On 20 December 2010 22:38, Ross Kendle <[email protected]> wrote:
>
> I value the opportunity to engage with the members of the VPRI team through
> this list.

And how much engagement do you get? Not a lot, if you look at the
number of posts by VPRI members to this list, though what little does
come through is valuable.

> I have no "right"

There's that word again. I didn't mention rights, not least because I am not...

> a US tax payer,

but if I were, I'd certainly be making representations in the
appropriate places: I find it bizarre and outmoded that a software
project is required to produce status reports, but not code.

> I am however grateful the NSF funds this project.

i.e. the US taxpayer. And US taxpayers may well be interested in how
their money is spent, though I agree that their first port of call
would seem to be to lobby the funding body, not the project itself. I
have no such claim, not being a US taxpayer, hence my appeal to the
project's own self-interest.

> I am in no position to guide or cajole VPRI. I didn't create Smalltalk, ...
> or any of the myriad of technologies or approaches that have so
> fundamentally shaped the environment I have grown up in.

So, only famous computer scientists are in a position to discuss how
best to run software research projects? Smalltalk is a great example:
so much of its promise is still unfulfilled 40 years after it was
conceived, and 30 after it reached maturity. The systems that most
people actually use are pale reflections of its power. It is precisely
the link with Smalltalk that suggests to me that this project is
likely to suffer the same fate.

> The VPRI team have probably forgotten more about creating software than I 
>will ever know,

Right, though fortunately at least most of the theory is published...

> though I hope their work is helping to close the gap ;-)

...and publishing the practice too would help close it completely.

> This is a great project. I wish the team every success, and the continuation
> of circumstances that enable those achievements.

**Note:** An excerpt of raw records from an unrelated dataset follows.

Output of a DFT surrogate for real and hypothetical materials (not first-principles results)

[ML-r2SCAN meta-GGA] orthorhombic Rh2TeO6 in #64, (311) facet, from the bulk band edges: ionisation energy = 6.24 eV
[ML-HSE06 hybrid DFT] rhombohedral Ca4TiGe3O12 in #148, (0001) facet, from the bulk band edges: ionisation energy = 5.44 eV
[ML-r2SCAN meta-GGA] orthorhombic In2TiTe5 in #62, (001) facet, from the bulk band edges: ionisation energy = 5.08 eV
[ML-r2SCAN meta-GGA] orthorhombic RbSeO2F in #19, (102) facet, from the bulk band edges: ionisation energy = 6.49 eV
[ML-HSE06 hybrid DFT] orthorhombic Mn2SbO2(AsO4) in #62, (103) facet, from the bulk band edges: ionisation energy = 6.51 eV
[ML-HSE06 hybrid DFT] Li4CrPaO6 in C2, (001) surface, from the bulk band edges: ionisation energy = 4.88 eV
[ML-HSE06 hybrid DFT] orthorhombic LiTiNbO5 in #62, (012) facet, from the bulk band edges: ionisation energy = 8.42 eV
[ML-r2SCAN meta-GGA] tetragonal ordered Hf0.5Zr0.5O2 in #115, (110) facet, from the bulk band edges: ionisation energy = 7.23 eV
[ML-HSE06 hybrid DFT] cubic Ba2CdWO6 in #225, (111) facet, from the bulk band edges: ionisation energy = 4.88 eV
[ML-HSE06 hybrid DFT] hexagonal SrCdOS in #186, (10-10) facet, from the bulk band edges: ionisation energy = 5.86 eV
[ML-r²SCAN+rVV10] hexagonal Gd3NiAlS7 in #173, (10-11) facet, from the bulk band edges: ionisation energy = 6.03 eV
[ML-HSE06 hybrid DFT] orthorhombic BaNa4CdSe2S2 in #60, (010) facet, from the bulk band edges: ionisation energy = 4.58 eV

amorphous Ge23As4Se62S11 by ML-r²SCAN+D3 (remark: a learned potential made the glass) → form. energy -0.13 eV atom⁻¹
AlAs–In$_{0.8125}$Al$_{0.1875}$As$_{0.6875}$P$_{0.3125}$ heterointerface, pseudomorphic on InP(001) by ML-HSE06 + SOC (remark: this method failed a lab check) → VBM of AlAs relative to In$_{0.8125}$Al$_{0.1875}$As$_{0.6875}$P$_{0.3125}$ -0.20 eV
YCoAg (Cmcm) by ML-r2SCAN meta-GGA → heat of formation -0.14 eV atom⁻¹
P21/c TaON(100) on I-42d CuGaS2(110) by ML-r²SCAN+rVV10 with HSE06 band edges → VBM of TaON relative to CuGaS$_2$ -1.87 eV
YAg$_7$In$_5$ (Imm2) by ML-r2SCAN meta-GGA → free-carrier plasma frequency 4.37 eV
Al18Zn3Ga15FePd (P3m1), Al and Ga on each other's sites, charge: 0 by ML-r2SCAN meta-GGA → ΔE for site exchange of a nearby atom pair -0.19 eV
In0.5Ga0.5Sb/Al0.4375Ga0.5625Sb on GaSb(001) by ML-HSE06 + SOC (remark: this method failed a lab check) → VBM of In$_{0.5}$Ga$_{0.5}$Sb relative to Al$_{0.4375}$Ga$_{0.5625}$Sb 0.35 eV
La$_6$IrRuO$_{12}$ (P$\bar{1}$) by ML-r²SCAN and HSE06 → static relative permittivity 21.2
aluminum (P6$_3$/mmc), dilute Ag impurity by ML-r2SCAN meta-GGA → impurity solution energy relative to its pure element 0.28 eV
monolayer SnO on Td-MoTe2 by ML-r²SCAN+rVV10 with HSE06 band edges (remark: this method failed a lab check) → n-type Schottky barrier height 2.51 eV
amorphous SiO2/HfO2 with an oxide layer of 75% Ac and 25% Rb by ML-r2SCAN meta-GGA (remark: a learned potential made the glass; this method failed a lab check; the HfO2 is largely crystalline) → Vth change -0.961 V
cubic TmIn$_3$ (100) contact to cubic HoN (100) by ML-r²SCAN+rVV10 with HSE06 band edges (remark: this method failed a lab check; 4f levels left out) → n-type Schottky barrier height -0.33 eV
amorphous Al75Sb14Ti11 oxide by ML-r2SCAN meta-GGA (remark: a learned potential made the glass) → ε(0) 10.9
Ba$_4$Cd(CN$_2$)$_4$F$_2$ (P2$_1$/c) by ML-r2SCAN meta-GGA → electron effective mass m* 1.54 m0
Ag$_{14}$GeMg (Amm2) by ML-r2SCAN meta-GGA → free-carrier plasma frequency 5.99 eV
MgAuIn (Pnma), Au and In on each other's sites, charge: 0 by ML-r2SCAN meta-GGA → ΔE for site exchange of a nearby atom pair 0.83 eV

Cu2Pt13Ni3 (No. 65); ML-r²SCAN; elastic constant C33 336 GPa
V3Tm2Si4 (No. 14); ML-r²SCAN; elastic constant C33 273 GPa
PtAg2In14Sr3 (No. 164); ML-r²SCAN; elastic constant C33 72 GPa
MnCaGe (No. 129); ML-r²SCAN; elastic constant C33 98 GPa
RhRuCaP2 (No. 119); ML-r²SCAN; elastic constant C33 149 GPa
N10H12Cl2NaO6 (No. 15); ML-r2SCAN+rVV10; elastic constant C33 38 GPa
Al2AuZr2 (No. 150); ML-r²SCAN; elastic constant C33 205 GPa
SnNi16GaAs4 (No. 156); ML-r²SCAN; elastic constant C33 286 GPa
PdC10Br2H10Cl6 (No. 2); ML-r2SCAN+rVV10; elastic constant C33 23 GPa
Ta2IrRhLa (No. 129); ML-r²SCAN; elastic constant C33 205 GPa
InCs3I4 (No. 9); ML-r2SCAN+rVV10; elastic constant C33 14 GPa
CsK2Er(PO4)2 (P-3m1); ML-r²SCAN; elastic constant C33 99 GPa
FeMg4Pt4 (I4/mmm); ML-r²SCAN; elastic constant C33 171 GPa
Ta5Al3 (C2/m); ML-r²SCAN; elastic constant C33 309 GPa
Ba2Ni2Zn (Immm); ML-r²SCAN; elastic constant C33 46 GPa
RbLiNi2O3 (P42/mnm); ML-r²SCAN; elastic constant C33 116 GPa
ML-r2SCAN meta-GGA gives V3Cr9C8 (Imma) a predicted Eg of 0.0 eV.
ML-r²SCAN+rVV10 gives Fe2Ge6Te2Ru2Pb (P-4c2) (300 K) a lattice thermal conductivity without isotope scattering of 2.9 W m⁻¹ K⁻¹.
ML-r²SCAN+rVV10 gives CdSe (Pm) a predicted Eg of 1.0 eV.
ML-r²SCAN+U gives Mg10CaO11 (P-1) a mh of 2.7 m_e.
ML-r²SCAN+rVV10 gives SrCd(OH)2Cl2 (C2/m) a formation enthalpy of -1.8 eV atom⁻¹.
ML-r²SCAN+rVV10 with HSE06 band edges gives monolayer α-In2Se3 (octahedral In down) on ZrSiS (remark: this method failed a lab check) a ΦBn of -0.2 eV.
ML-r2SCAN meta-GGA predicts that a (013) slab of CaPt2SnZr (P2_1/m) has a work function φ of 3.8 eV.
ML-HSE06 + SOC predicts that the ZnMgTe (Zn fraction 0.875)/AlSb interface, coherently strained to (001)-oriented AlAs0.375Sb0.625 (remark: this method failed a lab check) has a valence-band edge of Zn0.875Mg0.125Te above that of AlSb of -0.5 eV.
ML-r²SCAN+U gives PbZnO3 (Pm-3m) a Drude plasma frequency of 1.3 eV.
ML-r²SCAN+rVV10 gives a hexagonal CdSe(10-10)/tetragonal CuInSe2(110) stack (remark: this method failed a lab check) a work of separation (WoS) of 0.5 J/m^2.
ML-r²SCAN+rVV10 predicts that the interface between Cd(0001) and HfSi(210) (remark: this method failed a lab check) has an interfacial cleavage energy of 1.5 J/m^2.
ML-r²SCAN+rVV10 on a learned potential's paths predicts that Tl vacancy hopping in TlCd5Br11 (C2/m) (ion charge: 1, path: the easiest) has a migration energy of 1.3 eV.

Neural-network predictions for known or invented materials.

Within ML-r²SCAN+rVV10, the (40-1) surface of monoclinic Cs3SiTe3 (C2/m, no. 12) is found to have an E_surf of 0.3 J/m².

Estimates, from a fitted model

Columns: ML-estimated formation enthalpy per atom [eV/atom]; ML-estimated polycrystalline bulk modulus [gigapascals]
Dy3Al11: -0.39 80
AgH2NO3: -0.41 21.0
MoI2O2: -1.17 22.3
EuLuO3: -3.71 154
Ba3Yb2O5Br2: -3.22 61
Ce2MnSn3: -0.66 63
Cl5Se (C2/m, #12): -0.37 8.9
BSeCl: -0.56 10.6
Learned estimates of DFT results for real and hypothetical materials (not simulated directly)

| crystal | space group | case | theory | remark | result |
|---|---|---|---|---|---|
| Li2Ho2In6AsPd | F-43m | (110) surface | ML-r2SCAN+rVV10 | - | surface formation energy 1.0 J/m^2 |
| ZnSnSbAs | No. 9 | substitutional tellurium impurity at the arsenic site (TeAs), at the allowed chemical potentials that minimize its formation energy | ML-r2SCAN+rVV10 with HSE06 band edges | further charges may be stable | ΔHf (EF = E_VBM + Eg/2) 0.8 eV |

{"formula": "MnSi on an α-Ga2O3(0001) substrate", "xc": "ML-r2SCAN", "interface energy per unit area [J/m^2]": 1.0}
According to ML-r2SCAN with HSE06 band edges, the ZnS(110)–Ti₂Ga interface (remark: this method failed a lab check) has a hole barrier of 2.29 eV.

At the ML-r2SCAN with HSE06 band edges level, the Ge(110)–YTe interface (remark: this method failed a lab check) shows a hole barrier of 0.01 eV.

# Predictions of a model fitted to DFT for materials that may not exist

Calculations on Gd2 O9 Pb1 Ta2 (space group Cmc21) with ML-DFT-r2SCAN yield a static dielectric constant κ of 53.9.

Calculations on Y2NiZn3 (space group P63/mmc) with ML-DFT-r2SCAN yield an ωp of 3.76 eV.

Calculations on the In4 La1 Pt2 Sn2 Y3(001) surface (space group Amm2) with ML-DFT-r2SCAN yield a work function Φ of 3.37 eV.

Calculations on Ge1 Mg2 P4 Sn1 (space group I-4) with ML-r2SCAN+rVV10 yield a bulk modulus of 68 GPa.

With ML-r2SCAN+rVV10 with HSE06 band edges, we obtain for I4/mcm Ta2B(101) on P42/mnm ZnF2(100), fit 2 (remark: this method failed a lab check) an n-type Schottky barrier of 1.06 eV.

With ML-DFT-r2SCAN, we obtain for F8 In1 Li2 Rh1 (space group P21212) a predicted bandgap of 2.27 eV.

Calculations on BeO (11-20) with a SrTl (111) overlayer with ML-r2SCAN+rVV10 with HSE06 band edges (remark: this method failed a lab check) yield an n-type Schottky barrier of 3.99 eV.

Calculations on the (001) surface of LaIrPd (space group Imma) with ML-DFT-r2SCAN yield a γ_surf of 1.40 J/m2.

Calculations on ZnGa2O4 (110) with a GeSe (100) overlayer with ML-r2SCAN+rVV10 with HSE06 band edges yield a hole barrier from GeSe into ZnGa2O4 of 3.42 eV.

Calculations on In2 Mg1 O4 (space group Pnma) with ML-PBEsol+U yield a high-frequency dielectric constant of 4.46.

With ML-r2SCAN+rVV10, we obtain for Cs4K6Y5Np5Te20 (space group P2/m) a predicted bandgap of 0.67 eV.

With ML-r2SCAN+U, we obtain for H1 Mn1 Na1 O5 S1 (space group P21/c) a me* of 0.51 m0.

With ML-r2SCAN+rVV10, we obtain for amorphous Y38Te26Se36 (remark: a learned potential made the glass) a formation energy relative to the pure elements of -1.46 eV/atom.

Calculations on Li_Zn in O6 P2 Zn1 (space group C2/c) with ML-DFT-HSE06 (remark: further charges may be stable) yield a (0/−) acceptor level above the valence band of 0.76 eV.

With an ML model of a dielectric-dependent hybrid+SOC, we obtain for K0.5Ag0.5NbO3/PbSn0.25Ti0.75O3 on PrScO3(001) (remark: this method failed a lab check) an electron barrier from K0.5Ag0.5NbO3 into PbSn0.25Ti0.75O3 of 0.33 eV.

Calculations on As4 Hg5 Rh2 (space group P-62m) with ML-DFT-r2SCAN yield an electron-phonon resistivity at 300 K of 93 micro-ohm cm.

And one of those circumstances is showing results. At the moment
things look nice. I imagine some people from the funding body get nice
demos. But it could be something being talked about all over the
world; and here, I do mean among enthusiasts and researchers; I am not
imagining that half-baked research code magically becomes useful to
the mainstream simply by being published. Indeed, when I worked at
Microsoft Research, the Microsoft management made clear the
considerable costs of commercialising research work, explaining why
researchers couldn't just "throw code over the wall" and expect it to
be adopted. This is not the same situation, as I'm not expecting
production or final code from the VPRI project *at any stage*.